1. Family Ethernet-Switching
This is the “standard” way of doing things. If you’ve worked on Cisco or basic HPE switches, this is the behavior you’re used to.
- Logic: The interface is treated as a member of a VLAN database. Interfaces can be Access ports or Trunks
- Behavior: The switch looks at the incoming MAC address and the VLAN tag, then checks the MAC table to decide where to send the frame.
- Use Case: Connecting servers, PCs, or other switches in a typical corporate LAN.
- Configuration Style: You define a
unit 0and put it into a VLAN.
2. Encapsulation Extended-VLAN-Vbridge
This belongs to the Flexible Ethernet Services family.

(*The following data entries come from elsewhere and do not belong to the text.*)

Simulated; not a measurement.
{"formula": "TiSi2", "space_group": "Fddd", "property": "relaxed structure and ground state", "method": {"name": "PBE0", "program": "dft", "in_general": "The crystal is relaxed with density functional theory in a plane-wave PAW code, using PBE0, a hybrid functional with a quarter of exact exchange, with spin. DFT starts from a learned potential's guess (PET-MAD or PET-OMat) where that lies near the starting structure, and from the starting structure too where the guess goes far. A few collinear magnetic orders are tried wherever a moment survives, and the relaxation keeps the starting symmetry unless such an order lowers it. All this is at 0 K, for perfectly ordered crystals, without zero-point energy, spin–orbit coupling, a Hubbard U or long-range dispersion forces. Here r²SCAN relaxes each crystal first and searches its magnetic orders. PBE0 then relaxes it again on a coarser k-mesh, and its energy is corrected to the usual mesh by the change that r²SCAN shows between the two. In HSE06, where we tested it, that leaves an error of about 2 meV per atom in an insulator, and up to 20 in a metal. Where both functionals give a crystal no moments and a gap of over 0.15 eV, and r²SCAN shows that the coarser mesh displaces its structure, that is corrected in the same way."}, "notes": ["PBE0 began from r²SCAN's result, and ran on a coarser k-mesh. Its energy is corrected to the usual mesh by the change that r²SCAN shows between the two, which in a metal leaves it uncertain by 5 to 20 meV per atom."], "structure": {"origin_choice": 2, "cell": {"a": 4.769, "b": 8.212, "c": 8.464}, "sites": [["Ti", "8a", 0.125, 0.125, 0.125], ["Si", "16f", 0.125, 0.4609, 0.125]], "relaxed_in": "PBE0", "starting_structure": "a measured one from the Crystallography Open Database", "before_relaxation": {"space_group": "Fddd", "origin_choice": 2, "cell": {"a": 4.8, "b": 8.268, "c": 8.552}, "sites": [["Ti", "8a", 0.125, 0.125, 0.125], ["Si", "16f", 0.125, 0.4617, 0.125]]}}, "values": {"volume_Å3_per_atom": 13.81, "density_g_per_cm3": 4.17, "band_gap_eV": 0.0, "magnetic_order": "none"}, "measured": ["Measured at an unlisted temperature: a = 4.800 Å, b = 8.268 Å and c = 8.552 Å (Materials Research Society Symposia Proceedings 646 N4.3.1, 2001; COD 1532210). The relaxed volume is 2.3% smaller. In the measured cell, the relaxed fractional coordinates put every atom within 0.01 Å of its measured place."], "notes_on_the_results": {"notes": ["Relaxed TiSi₂: space group Fddd, 6 atoms in the primitive cell, 13.81 Å³ per atom, 4.17 g/cm³", "Neighbours: Ti has 10 Si (4 at 2.53, 4 at 2.74 and 2 at 2.76 Å) and 4 Ti at 3.18 Å. Si has 5 Si (2 at 2.51, 1 at 2.69 and 2 at 2.77 Å) and 5 Ti (2 at 2.53, 2 at 2.74 and 1 at 2.76 Å).", "Formation energy: −0.575 eV per atom, from ω-Ti (space group P6/mmm; PBE0 puts this form 12 meV per atom lower than hcp Ti) and Si (space group Fd-3m).", "Magnetism: no moments. No lower state with moments came from a search in r²SCAN, or from a start with high spins in PBE0.", "r²SCAN had relaxed the crystal to 13.96 Å³ per atom.", "Band gap (PBE0): none, so it is a metal."]}, "run_times": {"this_calculation": ["r²SCAN single point, 7 runs (6 atoms): from 5 s (135 k-points) to 19 s (1,080 k-points) on 4 vCPUs (Intel Xeon), summing to 82 s.", "r²SCAN relaxation (6 atoms, 8×8×8 k-mesh, 6 steps): 16 s on 4 vCPUs (Intel Xeon).", "r²SCAN relaxation (6 atoms, 1,080 k-points, 5 steps): 11 s on 16 vCPUs (Intel Xeon).", "PBE0 single point, 3 runs (6 atoms, 135 k-points): from 22 s to 58 s (spin-polarised) on 16 vCPUs, summing to 2.2 min.", "PBE0 relaxation (6 atoms, 135 k-points, 5 steps): 74 s on 16 vCPUs (Intel Xeon).", "Together these used 65 vCPU-minutes."]}}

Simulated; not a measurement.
{"formula": "CaMg3O4", "space_group": "Pmmm", "property": "band gap", "method": {"name": "HSE06, without phonons or spin–orbit coupling, but for the values that name the coupling", "program": "dft", "known_error": "In our tests on four oxides of alkali or alkaline-earth metals to which it gave over 4 eV, HSE06 was 1.0 to 1.7 eV narrower than the measured band gap."}, "notes": ["In hindsight, the tests on four oxides probably overstate HSE06's error by about a fifth, since for Li₂O and CaO they set its indirect gap against a measured one that is probably direct. With its direct gaps for those two, HSE06 is about 0.8 to 1.35 eV too narrow."], "structure": {"cell": {"a": 3.067, "b": 4.426, "c": 6.198}, "sites": [["Ca", "1a", 0, 0, 0], ["Mg", "1c", 0, 0, 0.5], ["Mg", "2t", 0.5, 0.5, 0.2617], ["O", "1e", 0, 0.5, 0], ["O", "1g", 0, 0.5, 0.5], ["O", "2s", 0.5, 0, 0.2734]], "relaxed_in": "r²SCAN", "starting_structure": "a calculated one from the Open Quantum Materials Database"}, "values": {"band_gap_eV": 5.75, "gap_type": "direct", "valence_top_at": "Γ", "conduction_bottom_at": "Γ", "least_direct_gap_eV": 5.75, "band_gap_with_spin_orbit_eV": 5.74}, "ground_state": {"method": "r²SCAN", "program": "dft", "energy_above_hull_meV_per_atom": 101, "band_gap_eV": 4.91, "magnetic_order": "none"}, "notes_on_the_results": {"notes": ["The gap with spin–orbit coupling is HSE06's, less the 0.01 eV that the coupling takes from the gap in r²SCAN on this structure."]}, "run_times": {"this_property": ["HSE06 single point with band energies (8 atoms, 72 k-points, bands at 4 k-points): 8 s on 16 vCPUs (AMD EPYC).", "r²SCAN+SOC single point with band energies (8 atoms, 108 k-points, with a search for the band edges over many further k-points): 9 s on 16 vCPUs (AMD EPYC).", "Together these used 4.5 vCPU-minutes.", "Of these, the runs added for a study of the band edges with spin–orbit coupling (methods run: r²SCAN+SOC) used 2.4 vCPU-minutes.", "A calculation may also rest on runs that weren't added for it."]}}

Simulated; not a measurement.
{"formula": "Bi2Ti2O7", "space_group": "C2/m", "property": "effective masses", "method": {"name": "r²SCAN without spin–orbit coupling or phonons, as the bare bands' conductivity masses, averaged over each edge's carriers at 300 K", "program": "The DFT code and BoltzTraP2 26.3.1", "known_error": "Without spin–orbit coupling, masses in compounds of Tl, Pb, Bi, Po or At can be far off, and in our tests on two lead chalcogenides were about four times the measured ones or more."}, "notes": ["A carrier's mass is the harmonic mean over directions.", "The distance to the next band is the least at one k-point, among the states within 0.1 eV of the edge.", "Spin–orbit coupling on its heavy atoms can change the masses markedly.", "Coordinates of k are in the reciprocal axes of the conventional cell.", "The remaining notes are on the crystal's structure and ground state.", "With spin–orbit coupling a gap in r²SCAN is usually too narrow, so it needn't be nearer the real one than the gap without."], "caution": "Some of these results are doubtful; see the notes after them.", "values": {"electron_mass_mₑ": 1.2, "electron_masses_by_direction_mₑ": {"along b": 0.69, "at 17° from the normal to the bc plane": 1.5, "at 17° from c": 2.2}, "electron_density_of_states_mass_mₑ": 1.3, "effective_density_of_conduction_states_at_300_K_per_cm3": 3.8e+19, "conduction_bottom_at": "zone-boundary point k = (0, 1, 0)", "distance_to_the_next_conduction_band_eV": 0.29, "hole_mass_mₑ": 1.8, "hole_masses_by_direction_mₑ": {"at 29° from the normal to the ab plane": 0.86, "at 29° from a": 2.8, "along b": 8.5}, "hole_density_of_states_mass_mₑ": 2.8, "effective_density_of_valence_states_at_300_K_per_cm3": 1.2e+20, "valence_top_at": "zone-boundary point k = (0, 0, 0.5)", "distance_to_the_next_valence_band_eV": 0.69}, "structure": {"cell": {"a": 7.599, "b": 8.202, "c": 5.18, "beta": 96.19}, "sites": [["Bi", "4g", 0, 0.2845, 0], ["Ti", "4i", 0.2391, 0, 0.4595], ["O", "2c", 0, 0, 0.5], ["O", "4i", 0.3922, 0, 0.7719], ["O", "8j", 0.2254, 0.3278, 0.7408]], "relaxed_in": "r²SCAN", "starting_structure": "a calculated one from the Alexandria database"}, "ground_state": {"method": "r²SCAN", "program": "dft", "energy_above_hull_meV_per_atom": 47, "magnetic_order": "none"}, "notes_on_the_results": {"notes": ["HSE06 puts the conduction bottom at zone-boundary point k = (0, 0, 0.5), so the electrons' masses may differ from these.", "The remaining notes are on the crystal's structure and ground state.", "Another structure of this formula, one from the Materials Project in space group Pna2_1, lies 29 meV per atom below the crystal.", "Without spin–orbit coupling, a wide gap in r²SCAN of an oxide of Bi is typically within about 10% of the measured edge of absorption."]}, "run_times": {"this_property": ["r²SCAN single point with band energies (11 atoms, 54 k-points, bands at 109 k-points): 13 s on 4 vCPUs (AMD EPYC).", "r²SCAN single point with band energies, 4 runs (11 atoms, 54 k-points): from 6 s (bands at 292 k-points) to 7 s (bands at 320 k-points) on 16 vCPUs (AMD EPYC), summing to 27 s.", "BoltzTraP2, band interpolation and Boltzmann transport (11 atoms, 4 bands, 625 irreducible k-points): 8 s on 4 vCPUs (Intel Xeon).", "Together these used 8.6 vCPU-minutes."]}}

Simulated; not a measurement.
{"formula": "SrLa4Te6", "space_group": "Cmcm", "property": "plasma frequency and Fermi velocity", "method": {"name": "r²SCAN+rVV10", "program": "The DFT code and BoltzTraP2 26.3.1", "known_error": "In our tests on 28 metals, its plasma frequencies missed the measured ones by 13% in the median and were mostly too high, most of all in the magnets Fe and FeSn, at 1.7 and 2.6 times the measured."}, "notes": ["BoltzTraP2 interpolated the bands from 408 irreducible k-points. The sums over the Fermi surface are at 300 K, without spin–orbit coupling. The plasma frequency is Drude's, unscreened. All electrons are taken to have one mean free path λ, which isn't calculated. Correlations that make electrons heavier are left out."], "structure": {"cell": {"a": 4.552, "b": 15.012, "c": 23.332}, "sites": [["Sr", "4c", 0, 0.1606, 0.25], ["La", "8f", 0, 0.0895, 0.6294], ["La", "8f", 0, 0.3606, 0.5395], ["Te", "4a", 0, 0, 0], ["Te", "4c", 0, 0.8182, 0.25], ["Te", "8f", 0, 0.2704, 0.0893], ["Te", "8f", 0, 0.4498, 0.665]], "relaxed_in": "r²SCAN+rVV10", "starting_structure": "a guess, made by putting other elements into a known structure and scaling its cell"}, "values": {"plasma_frequency_eV": 2.1, "rms_fermi_velocity_1e5_m_per_s": 4.1, "resistivity_times_mean_free_path_1e-16_ohm_m2": 48.5, "lowest_plasma_frequency_eV": 0.4, "highest_plasma_frequency_eV": 2.62, "resistivity_times_mean_free_path_along_best_axis_1e-16_ohm_m2": 31.3, "resistivity_times_mean_free_path_along_worst_axis_1e-16_ohm_m2": 781}, "ground_state": {"method": "r²SCAN+rVV10", "program": "dft", "energy_above_hull_meV_per_atom": 45, "magnetic_order": "none"}, "notes_on_the_results": {"notes": ["The plasma frequency is 2.62 eV along b, 2.49 along a and 0.40 along c, with a root mean square of 2.10. On their own k-mesh, these sums have 0.36 states per eV and atom at the Fermi level.", "The resistivity times λ is 31.3 × 10⁻¹⁶ Ω m² along b, 35.0 along a and 781 along c, with a harmonic mean of 48.5."]}, "run_times": {"this_property": ["r²SCAN+rVV10 single point with band energies, 7 runs (22 atoms, 54 k-points): from 30 s (bands at 32 k-points) to 4.3 min (bands at 320 k-points) on 16 vCPUs (Intel Xeon), summing to 15 min.", "BoltzTraP2, band interpolation and Boltzmann transport, 4 runs (22 atoms, 8 bands): from 2 s (32 irreducible k-points) to 2 s (408 irreducible k-points) on 4 vCPUs (AMD EPYC), summing to 8 s.", "Together these used 4.1 vCPU-hours."]}}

It treats the interface as a “Service Interface” rather than just a switch port.
- Logic: It decouples the physical port from the global VLAN database. It allows you to terminate a VLAN on a specific logical unit and bridge it into a Routing Instance (like an EVPN or a VPLS).
- Behavior: It allows for “VLAN normalization.” You can accept VLAN 10 on one port and bridge it to VLAN 20 on another seamlessly within a bridge domain.
- Use Case: Data Center Interconnects (DCI), Provider Edge (PE) routers, and complex EVPN-VXLAN fabrics.
- Configuration Style: You define multiple units (e.g.,
unit 10,unit 20), each with its own VLAN ID.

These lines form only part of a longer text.